#### What the task requires:
Copy each line of the records that holds the string "System".

Records contained in a dataset

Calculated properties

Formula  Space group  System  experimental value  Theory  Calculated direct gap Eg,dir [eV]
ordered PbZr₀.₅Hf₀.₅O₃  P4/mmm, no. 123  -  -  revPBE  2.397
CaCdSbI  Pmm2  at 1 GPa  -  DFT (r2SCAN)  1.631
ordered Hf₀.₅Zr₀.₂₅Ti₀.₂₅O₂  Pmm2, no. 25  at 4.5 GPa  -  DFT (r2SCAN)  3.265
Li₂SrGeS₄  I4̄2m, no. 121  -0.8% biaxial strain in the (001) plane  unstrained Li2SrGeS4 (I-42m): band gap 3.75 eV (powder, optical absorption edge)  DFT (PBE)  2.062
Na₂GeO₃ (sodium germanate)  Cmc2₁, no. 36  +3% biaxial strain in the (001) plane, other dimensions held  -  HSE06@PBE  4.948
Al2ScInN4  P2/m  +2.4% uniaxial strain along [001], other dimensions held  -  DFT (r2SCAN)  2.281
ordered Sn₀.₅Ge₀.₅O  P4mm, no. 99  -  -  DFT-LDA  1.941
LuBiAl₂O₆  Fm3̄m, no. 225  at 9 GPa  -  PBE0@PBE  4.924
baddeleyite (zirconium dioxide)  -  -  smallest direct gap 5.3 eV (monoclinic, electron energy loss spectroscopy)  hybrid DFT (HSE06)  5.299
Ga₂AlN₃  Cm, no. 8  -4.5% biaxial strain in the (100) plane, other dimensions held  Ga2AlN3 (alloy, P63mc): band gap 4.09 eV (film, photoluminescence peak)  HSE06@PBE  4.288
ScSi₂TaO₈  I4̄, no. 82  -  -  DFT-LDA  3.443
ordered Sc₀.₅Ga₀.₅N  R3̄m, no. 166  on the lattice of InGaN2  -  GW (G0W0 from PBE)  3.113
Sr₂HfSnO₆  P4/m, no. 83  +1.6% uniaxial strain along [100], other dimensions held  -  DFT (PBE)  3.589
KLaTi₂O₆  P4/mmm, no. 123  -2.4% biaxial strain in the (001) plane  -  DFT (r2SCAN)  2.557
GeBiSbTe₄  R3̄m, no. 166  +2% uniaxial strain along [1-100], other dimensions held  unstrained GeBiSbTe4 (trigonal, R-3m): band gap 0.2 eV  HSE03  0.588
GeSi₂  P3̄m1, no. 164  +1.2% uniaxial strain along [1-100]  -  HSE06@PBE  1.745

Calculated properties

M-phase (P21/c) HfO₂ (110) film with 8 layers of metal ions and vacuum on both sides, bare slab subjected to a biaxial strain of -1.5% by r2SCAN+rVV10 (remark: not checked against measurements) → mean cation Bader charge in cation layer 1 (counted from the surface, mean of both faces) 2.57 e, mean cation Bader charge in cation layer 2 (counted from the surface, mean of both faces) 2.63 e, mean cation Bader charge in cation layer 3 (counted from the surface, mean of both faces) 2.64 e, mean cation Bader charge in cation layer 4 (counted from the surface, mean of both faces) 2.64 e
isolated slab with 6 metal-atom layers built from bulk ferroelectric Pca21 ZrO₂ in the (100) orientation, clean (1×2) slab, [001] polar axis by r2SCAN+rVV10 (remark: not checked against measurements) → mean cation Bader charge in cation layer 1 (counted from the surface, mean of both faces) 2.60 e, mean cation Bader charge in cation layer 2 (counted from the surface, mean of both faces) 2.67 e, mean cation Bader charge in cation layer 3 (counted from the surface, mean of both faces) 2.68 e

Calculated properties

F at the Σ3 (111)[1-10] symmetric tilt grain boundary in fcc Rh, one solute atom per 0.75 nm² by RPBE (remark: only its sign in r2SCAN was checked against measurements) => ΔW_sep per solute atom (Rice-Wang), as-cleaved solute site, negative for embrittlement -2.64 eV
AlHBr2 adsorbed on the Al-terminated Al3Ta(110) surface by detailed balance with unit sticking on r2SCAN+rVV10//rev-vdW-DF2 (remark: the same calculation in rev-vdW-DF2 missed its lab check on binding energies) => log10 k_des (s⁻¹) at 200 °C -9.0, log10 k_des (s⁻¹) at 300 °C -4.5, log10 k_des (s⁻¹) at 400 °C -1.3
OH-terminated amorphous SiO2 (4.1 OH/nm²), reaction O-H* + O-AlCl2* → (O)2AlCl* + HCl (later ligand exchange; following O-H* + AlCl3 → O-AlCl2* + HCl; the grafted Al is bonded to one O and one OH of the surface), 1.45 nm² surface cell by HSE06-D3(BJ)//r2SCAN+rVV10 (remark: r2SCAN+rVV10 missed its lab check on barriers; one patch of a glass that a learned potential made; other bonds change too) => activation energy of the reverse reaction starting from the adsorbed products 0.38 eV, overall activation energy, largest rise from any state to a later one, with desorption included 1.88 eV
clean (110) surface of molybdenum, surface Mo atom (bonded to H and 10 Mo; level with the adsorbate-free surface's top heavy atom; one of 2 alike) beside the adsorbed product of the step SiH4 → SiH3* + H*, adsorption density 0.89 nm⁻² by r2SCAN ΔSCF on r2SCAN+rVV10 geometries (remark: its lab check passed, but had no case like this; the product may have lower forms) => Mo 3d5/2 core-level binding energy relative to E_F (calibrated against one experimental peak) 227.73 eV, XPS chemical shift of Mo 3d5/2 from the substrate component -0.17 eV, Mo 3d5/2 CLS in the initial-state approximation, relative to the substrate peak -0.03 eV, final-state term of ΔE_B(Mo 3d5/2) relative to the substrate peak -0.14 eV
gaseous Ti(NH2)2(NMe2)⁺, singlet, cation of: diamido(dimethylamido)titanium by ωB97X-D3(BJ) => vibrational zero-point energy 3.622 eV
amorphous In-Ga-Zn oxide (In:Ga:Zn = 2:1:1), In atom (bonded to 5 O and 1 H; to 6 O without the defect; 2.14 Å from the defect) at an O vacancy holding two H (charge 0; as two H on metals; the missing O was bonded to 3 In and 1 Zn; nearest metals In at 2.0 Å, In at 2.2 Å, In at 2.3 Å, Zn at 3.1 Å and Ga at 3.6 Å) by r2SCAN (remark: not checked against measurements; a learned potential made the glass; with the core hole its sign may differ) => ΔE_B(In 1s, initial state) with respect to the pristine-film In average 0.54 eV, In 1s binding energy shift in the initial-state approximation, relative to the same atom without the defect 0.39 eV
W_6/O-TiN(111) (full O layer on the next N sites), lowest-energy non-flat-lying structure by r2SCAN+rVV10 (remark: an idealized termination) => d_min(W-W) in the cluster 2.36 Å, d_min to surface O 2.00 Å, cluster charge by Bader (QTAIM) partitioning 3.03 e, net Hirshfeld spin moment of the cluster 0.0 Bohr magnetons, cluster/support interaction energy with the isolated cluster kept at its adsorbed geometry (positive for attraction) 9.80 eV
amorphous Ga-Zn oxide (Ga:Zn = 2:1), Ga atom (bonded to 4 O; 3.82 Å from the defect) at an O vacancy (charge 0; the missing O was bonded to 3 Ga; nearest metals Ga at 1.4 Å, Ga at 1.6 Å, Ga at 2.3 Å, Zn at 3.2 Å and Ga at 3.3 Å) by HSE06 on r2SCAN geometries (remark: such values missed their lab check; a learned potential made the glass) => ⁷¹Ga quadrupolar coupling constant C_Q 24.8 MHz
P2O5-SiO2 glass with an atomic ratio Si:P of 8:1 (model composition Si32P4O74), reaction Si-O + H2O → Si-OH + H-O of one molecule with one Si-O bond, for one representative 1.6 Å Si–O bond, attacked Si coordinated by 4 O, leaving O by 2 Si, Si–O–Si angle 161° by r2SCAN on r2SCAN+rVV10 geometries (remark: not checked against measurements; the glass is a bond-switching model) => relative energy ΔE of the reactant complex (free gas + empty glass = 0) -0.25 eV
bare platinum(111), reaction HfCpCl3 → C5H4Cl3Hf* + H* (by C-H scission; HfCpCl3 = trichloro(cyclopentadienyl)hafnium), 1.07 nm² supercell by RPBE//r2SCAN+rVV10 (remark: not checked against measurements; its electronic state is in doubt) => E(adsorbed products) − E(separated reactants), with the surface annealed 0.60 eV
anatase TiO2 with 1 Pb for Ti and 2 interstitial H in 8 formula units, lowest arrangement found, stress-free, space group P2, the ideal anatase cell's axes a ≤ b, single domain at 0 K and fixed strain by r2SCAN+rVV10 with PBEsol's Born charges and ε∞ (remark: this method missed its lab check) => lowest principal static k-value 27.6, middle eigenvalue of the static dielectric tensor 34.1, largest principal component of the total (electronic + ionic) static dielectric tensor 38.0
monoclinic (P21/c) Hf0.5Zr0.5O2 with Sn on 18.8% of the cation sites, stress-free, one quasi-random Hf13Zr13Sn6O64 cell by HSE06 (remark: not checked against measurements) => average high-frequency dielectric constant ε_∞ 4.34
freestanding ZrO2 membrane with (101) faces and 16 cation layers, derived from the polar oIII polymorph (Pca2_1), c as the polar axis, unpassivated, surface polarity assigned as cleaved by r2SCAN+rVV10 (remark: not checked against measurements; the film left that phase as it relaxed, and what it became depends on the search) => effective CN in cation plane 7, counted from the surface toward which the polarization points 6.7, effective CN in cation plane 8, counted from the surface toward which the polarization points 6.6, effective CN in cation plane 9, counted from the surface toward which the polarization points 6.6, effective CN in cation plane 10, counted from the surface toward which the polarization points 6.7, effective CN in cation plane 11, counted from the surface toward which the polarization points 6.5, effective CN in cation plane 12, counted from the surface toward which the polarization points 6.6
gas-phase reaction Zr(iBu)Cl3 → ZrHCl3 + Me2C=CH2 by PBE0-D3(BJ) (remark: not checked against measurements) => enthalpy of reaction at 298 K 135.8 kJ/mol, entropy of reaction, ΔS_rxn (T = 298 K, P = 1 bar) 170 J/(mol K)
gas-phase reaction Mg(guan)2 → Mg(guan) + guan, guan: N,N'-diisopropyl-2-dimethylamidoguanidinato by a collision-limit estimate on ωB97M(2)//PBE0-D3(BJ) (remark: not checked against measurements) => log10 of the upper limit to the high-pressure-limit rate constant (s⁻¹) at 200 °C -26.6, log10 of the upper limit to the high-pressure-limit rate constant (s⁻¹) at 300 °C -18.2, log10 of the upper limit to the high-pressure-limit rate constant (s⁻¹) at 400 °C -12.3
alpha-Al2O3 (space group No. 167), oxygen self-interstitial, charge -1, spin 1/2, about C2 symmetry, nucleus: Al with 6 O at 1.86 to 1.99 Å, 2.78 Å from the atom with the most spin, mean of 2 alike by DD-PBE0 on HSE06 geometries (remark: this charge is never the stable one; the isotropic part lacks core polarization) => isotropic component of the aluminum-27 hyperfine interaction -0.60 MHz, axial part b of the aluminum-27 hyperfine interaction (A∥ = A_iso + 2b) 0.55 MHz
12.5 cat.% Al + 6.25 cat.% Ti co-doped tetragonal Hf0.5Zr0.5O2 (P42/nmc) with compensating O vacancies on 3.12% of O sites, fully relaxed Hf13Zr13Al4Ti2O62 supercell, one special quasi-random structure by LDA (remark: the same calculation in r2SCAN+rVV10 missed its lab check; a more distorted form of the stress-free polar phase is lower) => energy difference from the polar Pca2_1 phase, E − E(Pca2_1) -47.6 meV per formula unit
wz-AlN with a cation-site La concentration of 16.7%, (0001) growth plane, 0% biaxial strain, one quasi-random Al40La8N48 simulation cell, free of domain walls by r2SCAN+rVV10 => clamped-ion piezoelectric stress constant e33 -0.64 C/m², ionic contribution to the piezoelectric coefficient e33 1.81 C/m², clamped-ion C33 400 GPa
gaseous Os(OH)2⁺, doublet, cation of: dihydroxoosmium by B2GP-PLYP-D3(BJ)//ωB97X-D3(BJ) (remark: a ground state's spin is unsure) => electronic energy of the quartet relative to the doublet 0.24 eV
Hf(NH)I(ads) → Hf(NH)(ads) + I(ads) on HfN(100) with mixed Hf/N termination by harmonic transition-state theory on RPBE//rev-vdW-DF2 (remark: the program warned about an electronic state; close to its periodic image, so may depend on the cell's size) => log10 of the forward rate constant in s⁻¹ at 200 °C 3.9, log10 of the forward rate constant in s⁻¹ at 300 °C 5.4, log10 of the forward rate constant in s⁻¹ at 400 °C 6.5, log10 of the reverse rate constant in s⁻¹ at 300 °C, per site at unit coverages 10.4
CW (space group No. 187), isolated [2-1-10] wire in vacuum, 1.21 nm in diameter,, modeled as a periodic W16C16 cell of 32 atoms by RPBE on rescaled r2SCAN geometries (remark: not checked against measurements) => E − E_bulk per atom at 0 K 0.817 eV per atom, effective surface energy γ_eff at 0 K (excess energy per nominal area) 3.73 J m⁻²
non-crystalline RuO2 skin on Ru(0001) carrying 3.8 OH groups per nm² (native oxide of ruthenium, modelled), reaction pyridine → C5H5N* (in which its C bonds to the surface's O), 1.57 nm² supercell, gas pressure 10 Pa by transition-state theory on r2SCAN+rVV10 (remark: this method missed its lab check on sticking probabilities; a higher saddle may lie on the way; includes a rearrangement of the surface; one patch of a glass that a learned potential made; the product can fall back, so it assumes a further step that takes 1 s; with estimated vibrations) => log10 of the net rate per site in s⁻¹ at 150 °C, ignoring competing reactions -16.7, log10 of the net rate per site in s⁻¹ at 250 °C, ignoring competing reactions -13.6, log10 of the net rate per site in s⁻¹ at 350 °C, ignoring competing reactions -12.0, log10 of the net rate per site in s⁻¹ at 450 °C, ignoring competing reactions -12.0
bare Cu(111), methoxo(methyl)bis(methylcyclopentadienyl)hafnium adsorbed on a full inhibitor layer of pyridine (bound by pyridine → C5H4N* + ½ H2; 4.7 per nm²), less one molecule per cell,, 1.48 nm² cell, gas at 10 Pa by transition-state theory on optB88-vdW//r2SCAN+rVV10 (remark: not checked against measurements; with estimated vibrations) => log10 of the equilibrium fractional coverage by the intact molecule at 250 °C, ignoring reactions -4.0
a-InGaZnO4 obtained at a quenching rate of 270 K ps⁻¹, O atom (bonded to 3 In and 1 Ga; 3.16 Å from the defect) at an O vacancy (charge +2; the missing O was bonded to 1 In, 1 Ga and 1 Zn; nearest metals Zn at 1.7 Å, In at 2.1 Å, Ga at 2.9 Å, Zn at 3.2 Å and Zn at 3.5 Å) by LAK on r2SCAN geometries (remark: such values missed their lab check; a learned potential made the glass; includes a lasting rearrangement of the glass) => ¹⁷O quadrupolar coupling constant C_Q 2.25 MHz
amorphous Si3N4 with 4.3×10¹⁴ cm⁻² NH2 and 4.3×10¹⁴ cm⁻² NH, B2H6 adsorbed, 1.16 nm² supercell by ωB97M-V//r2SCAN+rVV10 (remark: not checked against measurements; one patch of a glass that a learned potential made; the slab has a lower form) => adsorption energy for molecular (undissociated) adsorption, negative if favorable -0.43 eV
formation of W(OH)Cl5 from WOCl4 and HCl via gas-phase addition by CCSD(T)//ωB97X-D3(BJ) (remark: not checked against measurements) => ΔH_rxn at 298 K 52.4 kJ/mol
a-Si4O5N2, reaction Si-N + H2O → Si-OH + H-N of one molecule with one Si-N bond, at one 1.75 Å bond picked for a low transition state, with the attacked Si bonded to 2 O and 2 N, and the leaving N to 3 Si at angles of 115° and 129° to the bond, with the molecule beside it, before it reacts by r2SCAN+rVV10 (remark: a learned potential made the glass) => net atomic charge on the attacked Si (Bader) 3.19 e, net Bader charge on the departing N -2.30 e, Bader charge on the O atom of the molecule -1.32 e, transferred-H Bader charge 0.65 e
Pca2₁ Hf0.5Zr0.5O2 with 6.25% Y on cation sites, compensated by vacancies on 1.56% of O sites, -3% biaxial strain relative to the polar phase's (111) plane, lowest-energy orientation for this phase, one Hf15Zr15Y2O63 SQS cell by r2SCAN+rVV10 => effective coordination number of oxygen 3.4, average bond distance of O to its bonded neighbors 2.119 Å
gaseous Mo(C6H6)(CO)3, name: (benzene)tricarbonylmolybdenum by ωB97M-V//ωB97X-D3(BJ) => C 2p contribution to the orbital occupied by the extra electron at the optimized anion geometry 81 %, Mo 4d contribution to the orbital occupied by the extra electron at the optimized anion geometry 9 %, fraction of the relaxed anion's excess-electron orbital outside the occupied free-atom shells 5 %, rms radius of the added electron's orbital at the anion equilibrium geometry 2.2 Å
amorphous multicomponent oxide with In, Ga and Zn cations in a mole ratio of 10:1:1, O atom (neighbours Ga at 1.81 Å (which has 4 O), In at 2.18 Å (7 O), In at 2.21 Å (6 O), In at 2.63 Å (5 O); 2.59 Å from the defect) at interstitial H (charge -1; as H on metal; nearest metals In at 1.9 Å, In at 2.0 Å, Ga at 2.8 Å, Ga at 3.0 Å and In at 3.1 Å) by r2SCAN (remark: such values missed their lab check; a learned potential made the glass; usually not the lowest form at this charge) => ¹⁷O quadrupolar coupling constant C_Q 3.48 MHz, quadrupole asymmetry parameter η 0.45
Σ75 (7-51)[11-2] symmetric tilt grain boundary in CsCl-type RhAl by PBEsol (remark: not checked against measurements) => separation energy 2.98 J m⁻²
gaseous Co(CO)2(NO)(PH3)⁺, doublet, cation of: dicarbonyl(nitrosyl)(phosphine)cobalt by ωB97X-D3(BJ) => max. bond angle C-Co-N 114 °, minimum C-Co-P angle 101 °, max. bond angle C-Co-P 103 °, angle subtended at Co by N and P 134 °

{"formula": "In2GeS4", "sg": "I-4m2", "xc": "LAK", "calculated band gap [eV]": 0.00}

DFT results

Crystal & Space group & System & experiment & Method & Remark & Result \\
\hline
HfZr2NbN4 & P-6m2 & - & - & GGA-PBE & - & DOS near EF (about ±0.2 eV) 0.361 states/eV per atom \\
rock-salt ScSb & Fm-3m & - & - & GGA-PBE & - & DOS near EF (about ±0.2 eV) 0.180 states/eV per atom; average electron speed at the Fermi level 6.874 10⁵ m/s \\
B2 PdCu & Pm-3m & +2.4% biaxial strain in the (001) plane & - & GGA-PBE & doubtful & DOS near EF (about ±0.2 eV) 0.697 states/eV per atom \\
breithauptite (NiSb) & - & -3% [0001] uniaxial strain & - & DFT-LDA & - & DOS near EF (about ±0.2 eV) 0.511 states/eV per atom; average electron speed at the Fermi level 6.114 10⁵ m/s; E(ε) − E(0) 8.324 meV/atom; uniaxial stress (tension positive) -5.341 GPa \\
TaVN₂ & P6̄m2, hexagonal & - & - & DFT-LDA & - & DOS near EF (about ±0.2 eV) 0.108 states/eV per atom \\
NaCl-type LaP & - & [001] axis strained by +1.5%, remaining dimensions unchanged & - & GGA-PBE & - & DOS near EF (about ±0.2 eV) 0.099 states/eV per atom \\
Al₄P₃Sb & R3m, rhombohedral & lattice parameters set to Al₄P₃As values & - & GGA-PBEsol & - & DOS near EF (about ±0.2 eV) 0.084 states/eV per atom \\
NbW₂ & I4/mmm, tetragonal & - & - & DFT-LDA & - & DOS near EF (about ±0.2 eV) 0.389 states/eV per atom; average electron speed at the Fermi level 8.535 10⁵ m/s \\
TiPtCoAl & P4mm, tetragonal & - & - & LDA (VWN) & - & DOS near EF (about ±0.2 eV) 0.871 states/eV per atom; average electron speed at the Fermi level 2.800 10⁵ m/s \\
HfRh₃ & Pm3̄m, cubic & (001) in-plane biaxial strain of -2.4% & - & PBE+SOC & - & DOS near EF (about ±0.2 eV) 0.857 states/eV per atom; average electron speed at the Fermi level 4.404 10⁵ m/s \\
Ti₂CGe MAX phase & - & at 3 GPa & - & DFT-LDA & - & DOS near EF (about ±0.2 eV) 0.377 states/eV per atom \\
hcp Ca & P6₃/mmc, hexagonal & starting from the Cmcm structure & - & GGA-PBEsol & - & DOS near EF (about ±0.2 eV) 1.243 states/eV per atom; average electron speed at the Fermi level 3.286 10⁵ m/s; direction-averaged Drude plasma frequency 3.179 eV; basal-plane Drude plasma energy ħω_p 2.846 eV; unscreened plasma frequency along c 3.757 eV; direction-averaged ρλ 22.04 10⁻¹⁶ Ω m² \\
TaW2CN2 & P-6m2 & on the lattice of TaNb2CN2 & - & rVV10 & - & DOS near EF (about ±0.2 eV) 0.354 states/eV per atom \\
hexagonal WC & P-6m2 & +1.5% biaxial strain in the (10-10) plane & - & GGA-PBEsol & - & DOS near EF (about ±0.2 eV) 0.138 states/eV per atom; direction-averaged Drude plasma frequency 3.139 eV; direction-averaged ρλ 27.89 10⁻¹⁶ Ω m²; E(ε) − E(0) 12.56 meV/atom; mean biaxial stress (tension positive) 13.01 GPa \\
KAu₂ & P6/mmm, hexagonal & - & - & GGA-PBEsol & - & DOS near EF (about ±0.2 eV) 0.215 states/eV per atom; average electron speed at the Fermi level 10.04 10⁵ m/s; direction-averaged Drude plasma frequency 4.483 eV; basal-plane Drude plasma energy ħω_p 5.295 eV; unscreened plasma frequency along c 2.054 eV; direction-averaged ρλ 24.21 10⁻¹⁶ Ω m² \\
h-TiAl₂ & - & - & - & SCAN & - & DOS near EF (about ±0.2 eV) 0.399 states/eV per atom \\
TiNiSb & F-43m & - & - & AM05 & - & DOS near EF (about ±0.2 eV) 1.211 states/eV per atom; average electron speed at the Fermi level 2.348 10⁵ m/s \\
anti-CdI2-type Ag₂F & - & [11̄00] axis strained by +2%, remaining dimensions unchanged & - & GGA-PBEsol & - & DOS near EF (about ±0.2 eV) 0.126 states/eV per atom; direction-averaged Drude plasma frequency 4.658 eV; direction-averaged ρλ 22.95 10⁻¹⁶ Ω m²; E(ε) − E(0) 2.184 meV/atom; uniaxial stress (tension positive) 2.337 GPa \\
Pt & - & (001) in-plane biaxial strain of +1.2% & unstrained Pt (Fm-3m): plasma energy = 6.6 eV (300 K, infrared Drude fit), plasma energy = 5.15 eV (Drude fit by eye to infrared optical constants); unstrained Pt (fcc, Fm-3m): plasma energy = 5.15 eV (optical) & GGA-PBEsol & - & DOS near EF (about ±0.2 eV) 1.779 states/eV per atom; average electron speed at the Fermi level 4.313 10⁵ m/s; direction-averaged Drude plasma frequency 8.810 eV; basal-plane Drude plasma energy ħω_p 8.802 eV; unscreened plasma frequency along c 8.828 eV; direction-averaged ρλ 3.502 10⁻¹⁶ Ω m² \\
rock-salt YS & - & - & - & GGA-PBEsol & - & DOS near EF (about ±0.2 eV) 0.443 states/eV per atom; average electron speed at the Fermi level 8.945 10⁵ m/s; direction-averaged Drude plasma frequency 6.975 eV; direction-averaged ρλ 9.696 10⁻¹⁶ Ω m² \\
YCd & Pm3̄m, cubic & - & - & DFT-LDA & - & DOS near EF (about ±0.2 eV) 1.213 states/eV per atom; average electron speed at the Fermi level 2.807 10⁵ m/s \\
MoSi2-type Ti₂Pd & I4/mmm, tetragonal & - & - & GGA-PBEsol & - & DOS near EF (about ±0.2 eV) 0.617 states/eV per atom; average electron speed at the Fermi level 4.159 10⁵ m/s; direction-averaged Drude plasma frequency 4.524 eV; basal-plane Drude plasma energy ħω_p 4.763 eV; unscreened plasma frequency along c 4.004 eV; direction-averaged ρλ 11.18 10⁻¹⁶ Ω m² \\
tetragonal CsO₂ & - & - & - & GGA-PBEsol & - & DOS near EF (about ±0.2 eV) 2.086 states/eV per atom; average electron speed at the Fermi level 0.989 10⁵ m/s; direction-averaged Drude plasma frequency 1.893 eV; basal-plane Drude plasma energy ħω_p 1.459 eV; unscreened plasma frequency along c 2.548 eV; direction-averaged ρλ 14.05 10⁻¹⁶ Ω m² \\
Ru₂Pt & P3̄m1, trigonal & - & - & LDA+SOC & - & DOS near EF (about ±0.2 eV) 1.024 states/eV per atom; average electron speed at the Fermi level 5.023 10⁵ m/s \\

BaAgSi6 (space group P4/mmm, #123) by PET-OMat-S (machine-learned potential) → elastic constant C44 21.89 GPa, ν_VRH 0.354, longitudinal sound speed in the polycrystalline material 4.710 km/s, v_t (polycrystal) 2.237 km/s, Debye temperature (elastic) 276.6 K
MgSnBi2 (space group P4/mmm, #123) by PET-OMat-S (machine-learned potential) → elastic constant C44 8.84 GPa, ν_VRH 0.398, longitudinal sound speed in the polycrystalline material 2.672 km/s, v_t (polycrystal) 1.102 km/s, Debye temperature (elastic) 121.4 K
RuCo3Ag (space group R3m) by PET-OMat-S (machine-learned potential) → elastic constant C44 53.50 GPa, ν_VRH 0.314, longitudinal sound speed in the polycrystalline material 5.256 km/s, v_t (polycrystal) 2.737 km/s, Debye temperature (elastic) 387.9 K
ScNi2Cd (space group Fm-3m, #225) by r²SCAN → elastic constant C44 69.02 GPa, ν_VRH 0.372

#### Exercise solution:
Formula  Space group  System  experimental value  Theory  Calculated direct gap Eg,dir [eV]
Crystal & Space group & System & experiment & Method & Remark & Result \\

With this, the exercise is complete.